Thursday 3/11

Efterklang, Pan Pan

(Triple Door) Changeability is one of Efterklang's main attractions. The husky-toned Danish orchestral-pop group keeps the backdrops continually shifting on its new album, Magic Chairs, layering on strings as tart as sweet, tweaking its own orchestral affinities on songs like "Harmonics," which is dotted with instrumental touches that go "ping!" (it also sounds like a wink at the Dirty Projectors). But there's a romanticism here that feels ingrained rather than put on, and the album's dusky atmospheres should translate well live.
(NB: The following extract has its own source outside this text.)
-8.41, 9.92], [-5.05, -8.41, 12.29], [-6.73, -6.73, 12.29], [-6.73, -10.1, 14.67], [-5.05, -8.41, 14.67], [-5.05, -8.41, 17.05], [-3.37, -10.1, 17.05], [-6.73, -10.1, 19.43], [-5.05, -8.41, 19.43], [-4.98, -8.43, 21.88], [-6.73, -10.03, 21.84], [-6.64, -9.99, 24.32], [-4.68, -8.71, 24.44], [-5.05, -5.05, 7.55], [-6.73, -6.73, 7.52], [-3.36, -3.36, 9.91], [-5.04, -5.04, 9.92], [-5.05, -5.05, 12.29], [0.0, -13.46, 12.29], [-6.73, -6.73, 14.67], [-5.05, -5.05, 14.67], [-5.05, -5.05, 17.05], [-3.37, -6.73, 17.05], [-6.73, -6.73, 19.43], [-5.05, -5.05, 19.43], [-5.07, -5.11, 21.89], [-6.74, -6.81, 21.81], [-7.05, -6.81, 24.09], [-5.36, -5.4, 24.44], [-1.68, -11.78, 7.55], [-3.37, -13.46, 7.52], [0.01, -10.09, 9.91], [-1.68, -11.77, 9.92], [-1.68, -11.78, 12.29], [-3.37, -10.1, 12.29], [-3.37, -13.46, 14.67], [-1.68, -11.78, 14.67], [-1.68, -11.78, 17.05], [0.0, -13.46, 17.05], [-3.37, -13.46, 19.43], [-1.68, -11.78, 19.43], [-1.64, -11.84, 21.81], [-3.38, -13.46, 21.75], [-3.44, -13.52, 24.14], [-1.69, -12.02, 24.36], [-1.68, -8.41, 7.55], [-3.37, -10.09, 7.52], [0.01, -6.72, 9.91], [-1.68, -8.41, 9.92], [-1.68, -8.41, 12.29], [-3.37, -6.73, 12.29], [-3.37, -10.1, 14.67], [-1.68, -8.41, 14.67], [-1.68, -8.41, 17.05], [0.0, -10.1, 17.05], [-3.37, -10.1, 19.43], [-1.68, -8.41, 19.43], [-1.66, -8.35, 21.89], [-3.28, -10.11, 21.82], [-3.3, -10.43, 24.11], [-1.37, -8.03, 24.45], [-1.68, -5.05, 7.55], [-3.37, -6.73, 7.52], [0.01, -3.36, 9.91], [-1.68, -5.04, 9.92], [-1.68, -5.05, 12.29], [-3.37, -3.37, 12.29], [-3.37, -6.73, 14.67], [-1.68, -5.05, 14.67], [-1.68, -5.05, 17.05], [0.0, -6.73, 17.05], [-3.37, -6.73, 19.43], [-1.68, -5.05, 19.43], [-1.75, -5.03, 21.89], [-3.36, -6.73, 21.88], [-3.37, -6.72, 24.54], [-2.05, -4.74, 24.45], [-1.68, -1.68, 7.55], [-3.37, -3.36, 7.52], [-3.36, -16.82, 9.91], [-1.68, -1.68, 9.92], [-1.68, -1.68, 12.29], [3.37, -10.1, 12.29], [-3.37, -3.37, 14.67], [-1.68, -1.68, 14.67], [-1.68, -1.68, 17.05], [0.0, -3.37, 17.05], [-3.37, -3.37, 19.43], [-1.68, -1.68, 19.43], [-1.66, -1.69, 21.76], [-3.45, -3.35, 21.82], [-3.46, -3.05, 24.1], [-1.65, -1.65, 23.98], [1.68, -11.78, 7.55], [-0.0, -13.46, 7.52], [3.38, -10.09, 9.91], [1.69, -11.77, 9.92], [1.68, -11.78, 12.29], [0.0, -10.1, 12.29], [0.0, -13.46, 14.67], [1.68, -11.78, 14.67], [1.68, -11.78, 17.05], [-3.37, -3.37, 17.05], [0.0, -13.46, 19.43], [1.68, -11.78, 19.43], [1.64, -11.71, 21.81], [0.06, -13.46, 21.84], [0.08, -13.56, 24.33], [1.68, -11.53, 24.35], [1.68, -8.41, 7.55], [-0.0, -10.09, 7.52], [3.38, -6.72, 9.91], [1.69, -8.41, 9.92], [1.68, -8.41, 12.29], [0.0, -6.73, 12.29], [0.0, -10.1, 14.67], [1.68, -8.41, 14.67], [1.68, -8.41, 17.05], [3.37, -10.1, 17.05], [0.0, -10.1, 19.43], [1.68, -8.41, 19.43], [1.69, -8.44, 21.75], [-0.06, -10.09, 21.85], [-0.1, -9.99, 24.34], [1.75, -8.46, 23.96], [1.68, -5.05, 7.55], [-0.0, -6.73, 7.52], [-6.72, -10.09, 9.91], [1.69, -5.04, 9.92], [1.68, -5.05, 12.29], [0.0, -3.37, 12.29], [0.0, -6.73, 14.67], [1.68, -5.05, 14.67], [1.68, -5.05, 17.05], [3.37, -6.73, 17.05], [0.0, -6.73, 19.43], [1.68, -5.05, 19.43], [1.75, -5.01, 21.81], [0.02, -6.65, 21.81], [0.35, -6.67, 24.07], [1.91, -5.05, 24.35], [-8.41, -8.41, 7.55], [-0.0, -3.36, 7.52], [-6.72, -6.72, 9.91], [-8.41, -8.41, 9.92], [-8.41, -8.41, 12.29], [0.0, 0.0, 12.29], [0.0, -3.37, 14.67], [-8.41, -8.41, 14.67], [-8.41, -8.41, 17.05], [-6.73, -10.1, 17.05], [0.0, -3.37, 19.43], [-8.41, -8.41, 19.43], [-8.48, -8.45, 21.81], [-0.0, -3.43, 21.84], [-0.1, -3.47, 24.34], [-8.66, -8.4, 24.35], [-1.68, -15.14, 7.55], [-3.37, -16.82, 7.52], [0.01, -13.45, 9.91], [-1.68, -15.14, 9.92], [-1.68, -15.14, 12.29], [-3.37, -13.46, 12.29], [0.0, 0.0, 14.67], [-1.68, -15.14, 14.67], [-1.68, -15.14, 17.05], [-6.73, -6.73, 17.05], [0.0, 0.0, 19.43], [-1.68, -15.14, 19.43], [-1.68, -15.12, 21.75], [-3.37, -16.81, 21.75], [6.67, -10.01, 24.15], [-1.74, -15.11, 23.95], [5.05, -8.41, 7.55], [3.36, -10.09, 7.52], [-3.36, -13.45, 9.91], [5.05, -8.41, 9.92], [5.05, -8.41, 12.29], [3.37, -6.73, 12.29], [3.37, -10.1, 14.67], [5.05, -8.41, 14.67], [5.05, -8.41, 17.05], [0.0, 0.0, 17.05], [3.37, -10.1, 19.43], [5.05, -8.41, 19.43], [5.05, -8.41, 21.75], [3.38, -10.1, 21.75], [3.46, -10.04, 24.15], [5.05, -8.41, 24.35], [-5.05, -11.78, 7.55], [3.36, -6.73, 7.52], [-3.36, -10.09, 9.91], [-5.04, -11.77, 9.92], [-5.05, -11.78, 12.29], [-6.73, -10.1, 12.29], [3.37, -6.73, 14.67], [-5.05, -11.78, 14.67], [-5.05, -11.78, 17.05], [-3.37, -13.46, 17.05], [3.37, -6.73, 19.43], [-5.05, -11.78, 19.43], [-5.07, -11.78, 21.76], [3.37, -6.74, 21.75], [3.42, -6.8, 24.15], [-5.09, -11.82, 23.96], [-3.37, -6.71, 35.94], [-6.17, -6.15, 35.36], [-2.26, -8.38, 33.36], [-5.06, -7.82, 32.83], [-2.25, -8.41, 30.32], [-5.12, -7.77, 29.74], [-3.35, -6.73, 27.81], [-6.09, -5.93, 27.1], [-6.74, -8.95, 35.94], [0.56, -1.67, 35.36], [-5.62, -10.62, 33.36], [1.67, -3.33, 32.83], [-5.62, -10.65, 30.29], [1.67, -3.33, 29.69], [-6.69, -9.05, 27.73], [0.68, -1.57, 27.08], [-0.01, -4.47, 35.94], [-2.8, -3.91, 35.36], [1.11, -6.13, 33.36], [-1.7, -5.57, 32.83], [1.09, -6.13, 30.3], [-1.65, -5.62, 29.74], [-0.09, -4.32, 27.73], [-2.59, -4.07, 27.09], [1.11, -13.44, 35.94], [-1.68, -12.88, 35.36], [-4.5, -5.01, 33.36], [-0.58, -14.55, 32.83], [-4.5, -5.0, 30.33], [-0.66, -14.52, 29.67], [1.11, -13.5, 27.73], [-1.78, -12.7, 27.08], [-2.25, -15.68, 35.94], [5.05, -8.4, 35.36], [-7.86, -7.25, 33.36], [6.15, -10.06, 32.83], [-7.86, -7.26, 30.3], [6.13, -10.08, 29.69], [-2.23, -15.85, 27.69], [5.04, -8.38, 27.11], [4.48, -11.2, 35.94], [1.68, -10.64, 35.36], [-1.13, -2.77, 33.36], [2.79, -12.3, 32.83], [-1.15, -2.73, 30.29], [2.82, -12.37, 29.67], [4.33, -11.0, 27.69], [1.77, -10.78, 27.08], [-1.13, -10.07, 35.94], [-3.93, -9.52, 35.36], [-0.01, -11.74, 33.36], [-2.82, -11.18, 32.83], [-0.01, -11.75, 30.28], [-2.86, -11.11, 29.67], [-1.09, -10.07, 27.73], [-4.15, -9.34, 27.09], [-4.5, -12.32, 35.94], [2.8, -5.03, 35.36], [-3.38, -13.99, 33.36], [3.91, -6.7, 32.83], [-3.36, -14.0, 30.29], [3.94, -6.67, 29.69], [-4.37, -12.46, 27.69], [2.66, -5.1, 27.08], [2.23, -7.83, 35.94], [-0.56, -7.28, 35.36], [3.35, -9.5, 33.36], [0.55, -8.94, 32.83], [3.33, -9.48, 30.29], [0.62, -8.97, 29.66], [2.17, -7.61, 27.69], [-0.67, -7.46, 27.1]], "largest_force_eV_per_A": 0.055}, "run_times": ["structure search with the learned potential PET-MAD and D3 (280 atoms): 367 s on 16 vCPUs (AMD EPYC).", "r²SCAN+rVV10 potentials and edges of a bulk crystal in our DFT code (2 atoms): 5 s on 16 vCPUs (AMD EPYC).", "HSE06 band edges of a bulk crystal in our DFT code (2 atoms): 4 s on 16 vCPUs (AMD EPYC).", "r²SCAN+rVV10 relaxation of a slab in our DFT code, 3 runs (72 to 280 atoms): 68 to 1,611 s each on 16 vCPUs (AMD EPYC).", "r²SCAN+rVV10 single point of a slab in our DFT code (280 atoms): 803 s on 60 vCPUs (Intel Xeon).", "r²SCAN+rVV10 single point of a slab in our DFT code, 2 runs (72 to 208 atoms): 244 to 261 s each on 16 vCPUs (AMD EPYC)."]}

MICHAELANGELO MATOS

Slow Skate, Manos de Plata, the Plaid Perspective

(Sunset) Despite a moniker that reads like it belongs to a painfully quaint bedroom-pop outfit, there's something really sexy about Seattle's Slow Skate. But it's the sad, doomed kind of sexy—similar in vibe to Air's The Virgin Suicides soundtrack. On "One to Remember," from Slow Skate's full-length Past the Whole Parade, a ukulele's usually happy sound is offset by slow, weeping guitar and Caitlin Sherman's dreamy vocals about drowning in whiskey. I guess it could soundtrack a roller rink's slow-skate session... if the cute crush you were skating with was eventually going to throw herself out her bedroom window. MEGAN SELING

Friday 3/12

Wyndel Hunt

(Chapel Performance Space) See Data Breaker.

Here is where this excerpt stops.